Really when it comes to practical applications using Cyc, there are three alternatives to consider and only two of them actually exist.

1. There are custom domain specific solutions, involving tailored (limited) inference engines and various kinds of smart databases.

2. There's Cyc.

3. There's a hypothetical future Cyc-like inference system that isn't burdened by 30 years of technical debt.

I personally suspect that some of Cycorp's clients would do better with domain-specific solutions because they don't realize how much of their problem could be solved that way and how much of the analysis coming from Cyc is actually the result of subject matter experts effectively building domain-specific solutions the hard way inside of Cyc. With a lot of Cycorp projects, it's hard to point your finger at exactly where the "AI" is happening.

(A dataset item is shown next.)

According to r2SCAN+rVV10, Ag4Fe2Cr2O11 (space group P321) has a ρ_calc of 4.10 g/cc, an E_compound − E_competing phases of 130 meV per atom and an energy of cohesion of 4.43 eV/atom.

There are some domains where you just need more inferential power and to leverage the years and years of background knowledge that's already in Cyc. Even then I sometimes used to wonder about the cost/effort effectiveness of using something as powerful and complicated as Cyc when a domain-specific solution might do 90% as well with half the effort.

If someone made a streamlined inference engine using modern engineering practices with a few years of concentrated work on making it usable by people who don't have graduate degrees in formal logic, and ported the most useful subset of the Cyc knowledge base over, that math would change dramatically.




> With a lot of Cycorp projects, it's hard to point your finger at exactly where the "AI" is happening.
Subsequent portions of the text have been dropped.